After locating the line that contains "B2 MgAu; Pm-3m;" in the data below, set down exactly that line and each one after it through the line that contains "average bond length from V", and nothing more.

Stored items:
● ● ● ●
{"formula": "lithium lanthanum iron oxide (LiLa2FeO6)", "sg": "No. 148", "case": "F substitutional on O, 1 in 24", "xc": "DFT-PBEsol", "remark": "not the ground state", "substitution energy [eV]": -1.74}
{"formula": "zinc-blende InAs", "sg": "F-43m", "case": "Te substituting for In, 1 in 16", "xc": "DFT-PBEsol", "remark": "doubtful", "substitution energy [eV]": 2.34}
{"formula": "MnPd12Au3", "sg": "P4/mmm", "case": "Co substituting for Pd (site 5 of 5), 1 in 24", "xc": "DFT-r2SCAN", "substitution energy [eV]": 0.06}
{"formula": "MgRh2NiN", "sg": "P4/mmm", "case": "Ga substituting for Ni, 1 in 6", "xc": "MACE-MPA-0 (machine-learned potential)", "remark": "doubtful", "substitution energy [eV]": 0.38}
{"formula": "monoclinic Ba2BiO6Ta", "case": "Li substitutional on Bi, 1 in 4", "xc": "optPBE-vdW", "remark": "doubtful: it includes the strain energy of another functional's geometry", "substitution energy [eV]": 0.20}
{"formula": "Mg4Zn4S5Te3", "sg": "P3m1", "case": "Br substituting for S (site 3 of 5), 1 in 15", "xc": "DFT-r2SCAN", "substitution energy [eV]": 1.38}
{"formula": "Pt7Ag5 intermetallic", "sg": "No. 10", "case": "Au substitutional on Ag (next to 5 Ag and 7 Pt), 1 in 10", "xc": "DFT-r2SCAN", "substitution energy [eV]": -0.05}
{"formula": "Pt3Sn2 intermetallic", "sg": "No. 63", "case": "In substitutional on Sn (7-fold site), 1 in 12", "xc": "PET-MAD-S 1.6 (machine-learned potential)", "substitution energy [eV]": 0.10}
{"compound": "chromium(II,III) oxide", "space_group": "I41/amd, tetragonal", "method": "r2SCAN+U", "energy of formation [eV per atom]": -2.18, "expt.": "Cr3O4 (phase not stated): formation enthalpy -1417.5 kJ/mol (298 K)"}
{"compound": "Ti2MoN4", "space_group": "Pnma, orthorhombic", "method": "r2SCAN", "net moment [μB per atom]": 0.00}
{"compound": "Bi2NiHfO6", "space_group": "P21/c", "method": "r2SCAN+U+rVV10", "volume [Å³ per atom]": 14.2}
{"compound": "CrWF7", "space_group": "P-1, triclinic", "method": "r2SCAN+U+rVV10", "energy of formation [eV per atom]": -2.81}
{"compound": "AuGeAs", "space_group": "R3m", "system": "no spin", "method": "r2SCAN+rVV10", "energy of formation [eV per atom]": 0.01}
{"compound": "Li2Ti2VN5", "space_group": "P-1, triclinic", "method": "r2SCAN", "energy of formation [eV per atom]": -1.36}
{"compound": "VRu2B", "space_group": "P63/mmc", "method": "r2SCAN", "largest atomic moment [μB]": 1.48, "magnetisation [T]": 0.37, "size of the spin polarisation at Fermi level [%]": 8, "lead of parallel spins over the best other order [meV per magnetic atom]": 43}
{"compound": "KNaBa2S3", "space_group": "R3m, rhombohedral", "method": "r2SCAN+rVV10", "energy of formation [eV per atom]": -1.90}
PBEsol predicts that MgPd2Sb (space group Fm-3m) has a K0 of 123 GPa.
r2SCAN+rVV10 predicts that Cu2 Mg1 Sn1 Te4 (space group I-4, #82) has a K0 of 50 GPa.
r²SCAN predicts that D024 HfPt3 (space group P63/mmc) has a K0 of 251 GPa.
r²SCAN gives YFe4Al8 (space group I4/mmm) a K0 of 118 GPa.
r²SCAN predicts that Nd2Zn2In3 (space group Cmcm) has a K0 of 66 GPa.
r²SCAN gives Al1 Hf1 Zn1 (space group Imma, #74) a K0 of 126 GPa.
r²SCAN predicts that Mg1 Pt4 Zr1 (space group F-43m, #216) has a K0 of 202 GPa.
r²SCAN gives Cu1 Mg1 O4 V1 (space group Cmcm, #63) a K0 of 130 GPa.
Au$_2$K$_3$Br$_5$ in I4/mmm
functional: MACE-MPA-0 (machine-learned potential)
remark: without LO-TO splitting
ω$_{max}$(Γ): 194 cm-1

PbGeBr$_4$ in C2/m
functional: rVV10
remark: without LO-TO splitting
ω$_{max}$(Γ): 153 cm-1

KCd2BO3F2 in R32
functional: SevenNet-l3i5 (machine-learned potential)
remark: without LO-TO splitting
ω$_{max}$(Γ): 1201 cm-1

ULi$_4$O$_5$ in I4/m, +2.25% biaxial strain in the (001) plane
functional: MACE-MPA-0 (machine-learned potential)
remark: without LO-TO splitting
ω$_{max}$(Γ): 684 cm-1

Cu0.125Ag0.875GaS2 [I-42d], random alloy
functional: HSE06 hybrid DFT
calculated Eg (with SOC): 2.14 eV
calculated bowing constant of the band gap: 0.76 eV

Simulation summary

Calculations on KTlSiSe3 (C2/m) with DFT (r2SCAN) yield a reaction energy for release of solid selenium of 0.95 eV per Se atom and a mass of selenium liberated in step 1 relative to initial sample mass of 7.8 %.

With DFT (r2SCAN), we obtain for MoMnAs2 (Pmn21) a rigidity modulus of 81 GPa and a modulus of elasticity of 199 GPa.

Calculations on BaGaH5 (Pmn21) with DFT (r2SCAN) yield a magnetic moment per atom of 0.00 μB per atom.

Calculations on WC-type VN (#187) with DFT (r2SCAN) yield a compression modulus of 358 GPa. As measured, VN (B1, Fm-3m) has a bulk modulus of 268 GPa (film on MgO substrate, may not reflect bulk value).

Calculations on Ca₄Sb₂Te (#122) with r²SCAN+rVV10 yield a rigidity modulus of 27 GPa and a modulus of elasticity of 66 GPa.

Calculations on alpha-MnAs (P63/mmc) with DFT (r2SCAN) yield a crystal density of 6.21 g/cm^3, an E_hull (compound itself excluded from the hull) of -66 meV/atom, an E_coh of 3.50 eV per atom and a DOS(EF) of 0.40 per eV per atom. Experiment gives it a density of 6.18 g/cm³.

Calculations on Ag₈Se (#139) with derived from r²SCAN and from the RPA on formation and cohesion (on r²SCAN's orbitals) yield an abs(ΔEf(RPA) − ΔEf(DFT)) of 0.00 eV per atom.

Calculations on D022 TiAl₃ (#139) with DFT (r2SCAN) yield a magnetic moment per atom of 0.00 μB per atom.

Calculated properties

rhombohedral CaScSeS in No. 160
functional: HSE12s
lowest optical-branch frequency at the BZ center (negative for an imaginary mode): 175.4 cm⁻¹

hexagonal Hf$_{4}$InGaO$_{2}$ in No. 187
functional: DFT-HSE06
lowest optical-branch frequency at the BZ center (negative for an imaginary mode): 53.24 cm⁻¹

orthorhombic sodium aluminium hydride in No. 63, using the NaGaH$_{4}$ cell parameters
functional: GAM
lowest optical-branch frequency at the BZ center (negative for an imaginary mode): 53.15 cm⁻¹
direction-averaged optical dielectric constant: 2.591
zero-frequency electronic refractive index (directional average): 1.610

cubic Nb$_{4}$Rh$_{4}$Bi$_{3}$Sb in No. 215
functional: DFT-PBEsol
lowest optical-branch frequency at the BZ center (negative for an imaginary mode): 46.57 cm⁻¹

trigonal RbNaHgF$_{6}$ in No. 149, using the CsNaHgF$_{6}$ cell parameters
functional: DFT-r2SCAN
lowest optical-branch frequency at the BZ center (negative for an imaginary mode): -123.6 cm⁻¹

orthorhombic PbGeSiN$_{4}$ in No. 74
functional: DFT-PBEsol
lowest optical-branch frequency at the BZ center (negative for an imaginary mode): 40.90 cm⁻¹
average lattice thermal conductivity of the isotopically pure crystal at 300 K: 6.823 W/m-K

monoclinic PbNbP$_{2}$O$_{8}$ in No. 12
functional: DFT-HSE06
lowest optical-branch frequency at the BZ center (negative for an imaginary mode): -26.98 cm⁻¹

triclinic NS$_{2}$O in No. 2, pressure: 8 GPa
functional: HSE06+D3(BJ)
lowest optical-branch frequency at the BZ center (negative for an imaginary mode): 49.31 cm⁻¹

monoclinic La$_{2}$Sr$_{2}$S$_{3}$OCl$_{2}$ in No. 6
functional: DFT-r2SCAN
lowest optical-branch frequency at the BZ center (negative for an imaginary mode): 42.53 cm⁻¹
direction-averaged optical dielectric constant: 3.016
zero-frequency electronic refractive index (directional average): 1.737

tetragonal La$_{5}$Ag in No. 123, +3% biaxial (110) strain at constant perpendicular cell length
functional: DFT-r2SCAN
lowest optical-branch frequency at the BZ center (negative for an imaginary mode): 36.42 cm⁻¹

SSeSn₄Te₂ in Pm, constrained to the Ge₄SSeTe₂ lattice
functional: r²SCAN+rVV10
lowest optical-branch frequency at the BZ center (negative for an imaginary mode): 37.27 cm⁻¹

orthorhombic SiH$_{3}$I in No. 31, pressure: 4.5 GPa
functional: r²SCAN+D3(BJ)
lowest optical-branch frequency at the BZ center (negative for an imaginary mode): 62.38 cm⁻¹

orthorhombic Rh$_{5}$Pt in No. 65
functional: DFT-r2SCAN
lowest optical-branch frequency at the BZ center (negative for an imaginary mode): 132.6 cm⁻¹

trigonal WTiSi$_{3}$C$_{5}$ in No. 156
functional: HISS
remark: doubtful: the cell's symmetry or starting geometry may have kept it from a lower structure
lowest optical-branch frequency at the BZ center (negative for an imaginary mode): -150.1 cm⁻¹

tetragonal Ca$_{2}$CuZnO$_{4}$ in No. 123
functional: DFT-r2SCAN
lowest optical-branch frequency at the BZ center (negative for an imaginary mode): -104.8 cm⁻¹

rhombohedral Ga$_{2}$AlBP$_{4}$ in No. 160, using the Ga$_{2}$AlBAs$_{4}$ cell parameters
functional: DFT-PBEsol
lowest optical-branch frequency at the BZ center (negative for an imaginary mode): 69.80 cm⁻¹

crystal; space group; system; theory; remark; result
B2 MgAu; Pm-3m; neutral gold monovacancy (V_Au), 32-atom cell, Au-rich; DFT-PBEsol; -; defect formation energy 1.1 eV
FeCo(110) surface; Pm-3m; 6.0 Å film; DFT (LDA); doubtful: it includes the strain energy of another functional's geometry; surface energy per unit area 3.1 J m-2
Zr4CN3(010) surface; C2/m; 4.9 Å film; DFT (r2SCAN); doubtful: it includes the strain energy of another functional's geometry; surface energy per unit area 3.1 J m-2
InBNP(11-20) surface; R3m; 6.8 Å film; DFT-PBE; -; VBM depth below vacuum 4.9 eV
DFT results

Formula; Symmetry; Theory; Density [g/cm³]; Energy above competing phases [meV/atom]
Ba2DyBiO6; R-3, no. 148; HSE06 hybrid DFT; 7.84; -80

Calculated properties

## ordered Hf0.5Zr0.5Ta0.75Nb0.25Sn (No. 5)
r²SCAN results
average bond length from Nb to its 8 closest atoms: 2.902 Å
average bond length from Ta to its 8 closest atoms: 2.900 Å

## Ta4NbV2 (No. 11)
GGA-PBEsol results
average bond length from Nb to its 8 closest atoms: 2.778 Å
average bond length from V to its 8 closest atoms: 2.739 Å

First-principles data

formula	symmetry	theory	result
Mn2OSe	I-42d	HSE06 hybrid DFT	mean AM spin splitting at the HSE06 level 0.086 eV
Li₂ReN₃	No. 44	DFT (PBE)	E_form -0.41 eV atom⁻¹
β-Ga2Se3	Cc	r2SCAN+D3	D_calc 5.08 g/cc; decomposition energy (negative if stable) -25 meV per atom
La5NiPb3	P63/mcm	DFT (PBE)	magnetic moment 0.00 μB per atom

Compound & Symmetry & System & Theory & Result & observed \\
\hline
AlBAsSb & Pmm2, No. 25 & - & r2SCAN & lattice parameter along the a axis 3.810 Å; unit-cell edge length b 3.859 Å; c 5.668 Å; density 4.672 g cm⁻³; average nearest-neighbor distance 2.299 Å; min. As–1NN distance 2.224 Å & - \\
Li4IClBr2 & I-4 & - & PBEsol & lattice parameter along the a axis 5.874 Å; c 11.58 Å; density 2.909 g cm⁻³; average nearest-neighbor distance 2.459 Å & - \\
InGa2AlN2As2 & Pm & - & r2SCAN & lattice parameter along the a axis 6.391 Å; unit-cell edge length b 3.565 Å; c 6.402 Å; density 5.503 g cm⁻³; average nearest-neighbor distance 2.133 Å; ∠(a, c) of the conventional cell 108.3 degrees & - \\
CuAu-type copper gallium diselenide & - & - & HSE06 & lattice parameter along the a axis 3.934 Å; c 5.714 Å; density 5.468 g cm⁻³; average nearest-neighbor distance 2.426 Å & CuGaSe2 (chalcopyrite, I-42d): density = 5.56 g/cm³ \\
Mg₂EuAs₂ & P3̄m1, No. 164 & -1.5% biaxial strain in the (0001) plane & PBEsol & lattice parameter along the a axis 4.296 Å; c 7.169 Å; density 5.077 g cm⁻³; average nearest-neighbor distance 2.708 Å; min. As–1NN distance 2.619 Å; distance from arsenic to the furthest atom in its first coordination sphere 2.736 Å & unstrained Mg2EuAs2 (P-3m1): a = 4.393, c = 7.321 Å (X-ray diffraction) \\
Zr₂S & P6₃/mmc, No. 194 & -0.75% uniaxial strain along [0001] & r2SCAN & lattice parameter along the a axis 3.454 Å; c 11.83 Å; density 5.827 g cm⁻³; average nearest-neighbor distance 2.647 Å; min. Zr–1NN distance 2.647 Å; distance from zirconium to the furthest atom in its first coordination sphere 2.647 Å & - \\
BaAuSn & P6̄m2, No. 187 & - & r2SCAN & lattice parameter along the a axis 4.827 Å; c 4.670 Å; density 7.984 g cm⁻³; average nearest-neighbor distance 3.070 Å & - \\
Ba₂CaTe₃ & P3̄m1, No. 164 & - & r2SCAN & lattice parameter along the a axis 4.830 Å; c 11.88 Å; density 4.827 g cm⁻³; average nearest-neighbor distance 3.386 Å & - \\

Task: estimate the DFT (r2SCAN) result for NiCrO4 (nickel chromate) (space group Cmcm).
Answer: rigidity modulus 57 GPa and tensile modulus 140 GPa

First-principles data

At the rev-vdW-DF2//r2SCAN+rVV10 level, SiF4 adsorbed on fluorinated α-Al2O3(0001), with 15.3 bridging F per nm² (coverage 0.73 per nm², intact) (remark: not checked against measurements) shows an adsorption energy (negative if bound) of -0.18 eV.
According to hybrid DFT (HSE06), P on S's site in free-standing monolayer GeS (puckered) has a favored charge state with the Fermi energy at the gap centre of -1 e, a most positive stable charge state of 1 e and a lowest accessible stable charge state q of -1 e.
At the r2SCAN molecular dynamics level, the recoil ejection of Cl from the surface of Cu(100), with half a layer of Cl in fourfold hollows (c(2×2)) (single trajectory, topmost Cl bonded to 4 Cu atoms of the slab and given 3.755 eV of kinetic energy along the outward normal, 1.01 nm² supercell, T = 0 K) (remark: the fragment may still share charge with the slab where its flight was stopped) shows an outward z-displacement of Cl at time 13.28 fs of 0.58 angstrom, an outward z-displacement of Cl at time 24.74 fs of 1.03 angstrom, an outward z-displacement of Cl at time 40.91 fs of 1.56 angstrom, an outward z-displacement of Cl at time 60.56 fs of 2.09 angstrom, an outward z-displacement of Cl at time 79.95 fs of 2.53 angstrom and an outward z-displacement of Cl at time 106.24 fs of 3.06 angstrom.
According to DFT-LDA, lithium- and gallium-codoped wurtzite ZnO, with 8.33% and 8.33% of cation sites occupied, respectively (0 GPa, Zn40Li4Ga4O48 quasirandom supercell, single configuration) (remark: the same calculation in r2SCAN+rVV10 missed its lab check) has a high-frequency relative permittivity ε∞ perpendicular to c of 4.81 and an ε∞ (E ∥ c) of 4.85.
At the rev-vdW-DF2 level, NH2 adsorbed on Rh(111) precovered with 7.9 NH per nm² (1.01 nm² cell) (remark: the layer rearranges into a higher form than its reference, and a lower one may exist) shows a net QTAIM charge on the adsorbate of -0.28 e, a work function change upon adsorption, ΔΦ of -0.19 eV and a largest harmonic frequency of the adsorbed species of 3427 cm^-1.
According to HSE06 on r2SCAN geometries, an O atom (bonded to 3 In and 1 Zn; 3.36 Å from the defect) at interstitial H (charge -1; as a hydroxyl; nearest metals In at 2.6 Å, Ga at 2.7 Å, In at 2.7 Å, In at 3.1 Å and Zn at 3.2 Å) in non-crystalline In–Ga–Zn oxide with [In]:[Ga]:[Zn] = 10:1:1 (remark: such values missed their lab check; a learned potential made the glass; metals trap two of the electrons, and in HSE06 such forms are almost never as stable as charge +1; includes a lasting rearrangement of the glass) has a C_Q (e²qQ/h) of ¹⁷O of 2.84 MHz.
According to r2SCAN+rVV10//rev-vdW-DF2, the reaction N2H4* → NH2NH* + H* on Mo(110) precovered with 10.7 F per nm² (1.12 nm² cell) (remark: the same calculation in rev-vdW-DF2 missed its lab check on clean surfaces' barriers; the layer has a lower arrangement that the search missed; the layer rearranges into a higher form than its reference, and a lower one may exist) has an activation energy from the adsorbed reactant of 0.90 eV, a reverse activation energy relative to the separately adsorbed products of 1.72 eV and a transition-state energy relative to that on the clean surface, both referenced to the gas phase of 0.02 eV.
At the hybrid DFT (HSE06) level, the C_i defect in β-N4Si3 (charge +1, spin 1/2, about C1 symmetry, nucleus: N with 1 C at 1.36 Å and 2 Si at 1.72 Å, 1.36 Å from the atom with the most spin) shows a p-projected spin magnetization within the atom's PAW sphere of 0.024 electrons.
● ● ● ●
* Answer section
B2 MgAu; Pm-3m; neutral gold monovacancy (V_Au), 32-atom cell, Au-rich; DFT-PBEsol; -; defect formation energy 1.1 eV
FeCo(110) surface; Pm-3m; 6.0 Å film; DFT (LDA); doubtful: it includes the strain energy of another functional's geometry; surface energy per unit area 3.1 J m-2
Zr4CN3(010) surface; C2/m; 4.9 Å film; DFT (r2SCAN); doubtful: it includes the strain energy of another functional's geometry; surface energy per unit area 3.1 J m-2
InBNP(11-20) surface; R3m; 6.8 Å film; DFT-PBE; -; VBM depth below vacuum 4.9 eV
DFT results

Formula; Symmetry; Theory; Density [g/cm³]; Energy above competing phases [meV/atom]
Ba2DyBiO6; R-3, no. 148; HSE06 hybrid DFT; 7.84; -80

Calculated properties

## ordered Hf0.5Zr0.5Ta0.75Nb0.25Sn (No. 5)
r²SCAN results
average bond length from Nb to its 8 closest atoms: 2.902 Å
average bond length from Ta to its 8 closest atoms: 2.900 Å

## Ta4NbV2 (No. 11)
GGA-PBEsol results
average bond length from Nb to its 8 closest atoms: 2.778 Å
average bond length from V to its 8 closest atoms: 2.739 Å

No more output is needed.